Energy Efficiency in Ethernet Passive Optical Networks (EPONs): Protocol Design and Performance Evaluation
Abstract
As concerns about energy consumption grow, the power consumption of the EPON becomes a matter of increasing importance. In respect of energy efficiency, the current standard has no management protocols aiming to reduce power consumption in EPONs. In this paper, we propose an Energy Management Mechanism (EMM) for downlink EPON systems. The proposed mechanism is designed to enhance the standardized control scheme in EPON with the objective to increase energy efficiency while satisfying diverse QoS requirements. The main idea is to put an Optical Network Unit (ONU) into the sleep mode and determine a suitable wakeup time scheduler at the Optical Line Terminal (OLT). A generic EPON system is considered, which is composed of an OLT and several ONUs that are EMM enabled.

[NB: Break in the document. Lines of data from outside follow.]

Au7AgCuSn3 [No. 44], uniaxial strain ε = +1.2% along [010] / r²SCAN / longest distance from Cu to its first shell of neighbours 2.999 Å / mean transverse strain -0.486 %
Ag4CuNiSn2 [No. 6], uniaxial strain ε = -0.5% along [100] / r²SCAN / longest distance from Cu to its first shell of neighbours 3.221 Å
Ni2AgCu5 [No. 12], uniaxial strain ε = +2% along [001] / r²SCAN / longest distance from Cu to its first shell of neighbours 2.672 Å / mean transverse strain -0.630 %
copper germanium sulfide [No. 44], under biaxial strain of +1% in the (001) plane / r²SCAN / longest distance from Cu to its first shell of neighbours 2.313 Å
Na2CuSbS4 [Amm2], +3% biaxial strain in the (001) plane / r²SCAN / longest distance from Cu to its first shell of neighbours 2.454 Å / strain normal to the (001) plane -4.591 %
Ru2AgCu3 [No. 38], uniaxial strain ε = +1.5% along [001] / r²SCAN / longest distance from Cu to its first shell of neighbours 2.941 Å / mean transverse strain -0.489 %
Lu3CuO6 [No. 2], uniaxial strain ε = -3% along [010] / r²SCAN / longest distance from Cu to its first shell of neighbours 1.852 Å / mean transverse strain 0.920 %
CuPtCo2O4 [No. 13], at a pressure of 6 GPa / r²SCAN / longest distance from Cu to its first shell of neighbours 1.908 Å / change in volume -2.581 %
HfTi2Cu4Si4 [Imm2], -0.5% biaxial strain in the (010) plane / r²SCAN / longest distance from Cu to its first shell of neighbours 2.480 Å / strain normal to the (010) plane 0.454 %
Ba2FeCu3Ga10 [No. 8], at a pressure of 5 GPa / r²SCAN / longest distance from Cu to its first shell of neighbours 2.584 Å / change in volume -6.330 %
epsilon1-copper germanide, under biaxial strain of +2% in the (001) plane / r²SCAN / longest distance from Cu to its first shell of neighbours 2.681 Å / strain normal to the (001) plane -2.179 %
Ag2AuCu5 [Amm2], at 5 GPa / r²SCAN / longest distance from Cu to its first shell of neighbours 2.735 Å / change in volume -3.165 %
BaCu2Bi4 [No. 65], under biaxial strain of -1.6% in the (010) plane / r2SCAN+D3(BJ) / longest distance from Cu to its first shell of neighbours 2.531 Å / strain normal to the (010) plane 1.580 %
NbWPtCu [Pmm2], at 4 GPa / r²SCAN / longest distance from Cu to its first shell of neighbours 2.818 Å / change in volume -1.567 %
Co2Cu5Ni5 [No. 12], under biaxial strain of +1.5% in the (001) plane / r²SCAN / longest distance from Cu to its first shell of neighbours 2.571 Å / strain normal to the (001) plane -1.930 %
Sr2Cu3O5 [Cmmm], +0.8% uniaxial strain along [100] / r²SCAN / longest distance from Cu to its first shell of neighbours 1.975 Å / mean transverse strain -0.240 %
Ni3Cu3Ga2 [No. 47] / r²SCAN / longest distance from Cu to its first shell of neighbours 2.579 Å
Cu4BeZnGe2Se6Te2 [Pm], -0.8% biaxial strain in the (001) plane / r²SCAN / longest distance from Cu to its first shell of neighbours 2.530 Å / strain normal to the (001) plane 0.527 %
AgCu [No. 11], uniaxial strain ε = +1.5% along [001] / r²SCAN / longest distance from Cu to its first shell of neighbours 3.114 Å / mean transverse strain -0.525 %
wurtzite-stannite copper zinc germanium sulfide / r²SCAN / longest distance from Cu to its first shell of neighbours 2.304 Å
Ni2Ag2Cu3Al3 [No. 8], at a pressure of 3 GPa / r²SCAN / longest distance from Cu to its first shell of neighbours 2.923 Å / change in volume -2.197 %
Zr3Fe2Cu [Cmmm], -1% biaxial strain in the (001) plane / r²SCAN / longest distance from Cu to its first shell of neighbours 3.181 Å / strain normal to the (001) plane 0.764 %
CoCu2Al4 [No. 12], under biaxial strain of +1% in the (001) plane / r²SCAN / longest distance from Cu to its first shell of neighbours 2.802 Å / strain normal to the (001) plane -1.188 %
Au2CuAlTe4 [No. 39], at a pressure of 1.5 GPa / r²SCAN / longest distance from Cu to its first shell of neighbours 2.537 Å / change in volume -2.389 %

Calculated properties

With HSE12+SOC, we obtain for LiHg2AlSe4 in I-4 a lowest optical phonon at the zone centre (negative if imaginary) of 34.24 cm⁻¹.

With Stillinger-Weber (force field), we obtain for Zn3Hg5S8 in Pm a lowest optical phonon at the zone centre (negative if imaginary) of 36.87 cm⁻¹.

Calculations on Pb3 Pd2 Zr1 in Fmm2, No. 42 with GGA-PBEsol yield a lowest optical phonon at the zone centre (negative if imaginary) of 51.22 cm⁻¹.

With PET-OMat-S (machine-learned potential), we obtain for CrTiF6 in R-3 (remark: doubtful: it relaxed to a cell whose proportions differ from the given one's by over 8%) a lowest optical phonon at the zone centre (negative if imaginary) of -235.0 cm⁻¹.

Calculations on Co3 Sb1 in Pm-3m, No. 221 with vdW-DF-cx yield a lowest optical phonon at the zone centre (negative if imaginary) of 154.5 cm⁻¹.

With PET-OMat-S (machine-learned potential), we obtain for Au1 V4 in Fmmm, No. 69 a lowest optical phonon at the zone centre (negative if imaginary) of 21.67 cm⁻¹.

Calculations on Al7 Fe2 Mn2 in C2/m, No. 12 with PET-OMat-S (machine-learned potential) yield a lowest optical phonon at the zone centre (negative if imaginary) of 140.3 cm⁻¹.

With EAM (force field), we obtain for Ag2 Al1 Ti1 in P4/mmm, No. 123 (on the lattice of TiCu2Al) (remark: doubtful: it relaxed to a cell whose proportions differ from the given one's by over 8%) a lowest optical phonon at the zone centre (negative if imaginary) of 118.5 cm⁻¹.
In the lab, InS (β, orthorhombic) shows a smallest direct gap of 2.58 eV. Within r2SCAN+D3(BJ), InS (P63/mmc) is found to have a calculated smallest direct gap of 1.225 eV.

Sr2HfZrO6 (Fm-3m) (at 10 GPa) was studied in r2SCANh, where its calculated smallest direct gap equals 5.072 eV.

Within r2SCAN, YScSi2O7 (No. 5) is found to have a calculated smallest direct gap of 5.512 eV.

Measurements on Ta2O5 (Amm2) find a band gap of 4.0 eV (powder, diffuse reflectance). Ta2O5 (tantalum(V) oxide) (No. 8) was studied in PBE, where its calculated smallest direct gap equals 3.116 eV.

Experiment gives unstrained SiC (3C, F-43m) a smallest direct gap of 6.0 eV (298 K). 51R-silicon carbide (No. 160) (+1.6% equibiaxial strain in (0001)) was studied in GFN1-xTB (tight binding), where its calculated smallest direct gap equals 3.006 eV.

Experiment gives Al0.5In0.5N (alloy, wurtzite, P63mc) an optical gap of 2.56 eV (film, sputtered on sapphire, degenerate n-type 10^20-10^21 cm-3, Burstein-Moss shifted). AlInN2 (No. 31) (-3% equibiaxial strain in (001)) was studied in PBE+D3(BJ), where its calculated smallest direct gap equals 1.062 eV.

HgCd3S3Se (No. 6) (uniaxial strain ε = -1.5% along [001]) was studied in PBEsol, where its calculated smallest direct gap equals 0.389 eV.

Within revPBE, Zn2CdMg3Se6 (No. 156) is found to have a calculated smallest direct gap of 1.338 eV.

CaC2-type barium peroxide was studied in HSE06@PBE, where its calculated smallest direct gap equals 3.888 eV.

Within PBE0@PBE, InGa7Se7S (P3m1) (+2% uniaxial strain along [11-20]) is found to have a calculated smallest direct gap of 1.918 eV.

Within HSE06+D3(BJ), a 2D form of Sn3GeSSe7 (+1% equibiaxial in-plane strain) is found to have a calculated smallest direct gap of 1.292 eV.

Experiment gives WO3 (P21/c) a smallest direct gap of 3.5 eV (direct optical gap, photoelectrochemical). α-tungstic oxide (No. 130) was studied in PBE0@PBE, where its calculated smallest direct gap equals 3.374 eV.

Within PBE, Al3AsSb2 (No. 115) is found to have a calculated smallest direct gap of 0.750 eV.

Within HSE06@PBE, B6N5P (No. 8) (+2% equibiaxial strain in (010)) is found to have a calculated smallest direct gap of 2.883 eV.

IrLiCs2C6N6 (No. 225) (+3.6% equibiaxial strain in (001)) was studied in LDA, where its calculated smallest direct gap equals 5.375 eV.

Within PBEsol, SnSi4C5 (No. 82) is found to have a calculated smallest direct gap of 2.050 eV.

Experimentally, unstrained WMoS4 (alloy, P63/mmc) has a smallest direct gap of 1.85 eV (photoluminescence). WMoS4 (No. 187) (-2% equibiaxial strain in (0001)) was studied in optB88-vdW, where its calculated smallest direct gap equals 1.678 eV.

Within HSE06@PBE, ZrHf3S4Se4 (No. 156) (+0.8% equibiaxial strain in (0001)) is found to have a calculated smallest direct gap of 1.541 eV.

As measured, YTaO4 (C2/c) has a band gap of 5.0 eV (transmittance). YTaO4 (yttrium tantalate) (No. 4) was studied in mBJ, where its calculated smallest direct gap equals 4.599 eV.

In experiments on unstrained CaSe (NaCl structure, Fm-3m), the smallest direct gap is 4.9 eV (2 K, at X). Within HSE06@PBE, CaSe (calcium selenide) (No. 225) (lattice fixed to that of CaS) is found to have a calculated smallest direct gap of 3.961 eV.

Experimentally, CdS (P63mc) has a band gap of 2.5 eV (298 K). Within PBE, CdS (cadmium(II) sulfide) (No. 160) is found to have a calculated smallest direct gap of 1.018 eV.

Experiment gives unstrained Si3N4 (γ, spinel, Fd-3m) a band gap of 5.05 eV. beta-Si3N4 (P63/m) (-0.75% uniaxial strain along [0001]) was studied in HSE06@PBE, where its calculated smallest direct gap equals 6.141 eV.

TiSiO4 (F-43m) was studied in PBE, where its calculated smallest direct gap equals 4.213 eV.

Within HSE06@PBE, Ga8TeSe7 (P3m1) (+1% uniaxial strain along [11-20]) is found to have a calculated smallest direct gap of 1.126 eV.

An energy consumption optimization problem aimed at saving energy is proposed and two heuristic sleep mode scheduling policies are addressed to solve it. The scheduling algorithms are tightly coupled with the upstream bandwidth allocation and downstream trans mission scheduling together through an integrated approach in which awake time in ONUs is minimized. There is a trade-off decision between maximizing the power saving and guaranteeing the network performance at the same time. Simulation results show that an EMM-based EPON with well designed scheduling disciplines is essential to achieving significant energy saving while meeting the delay constraint.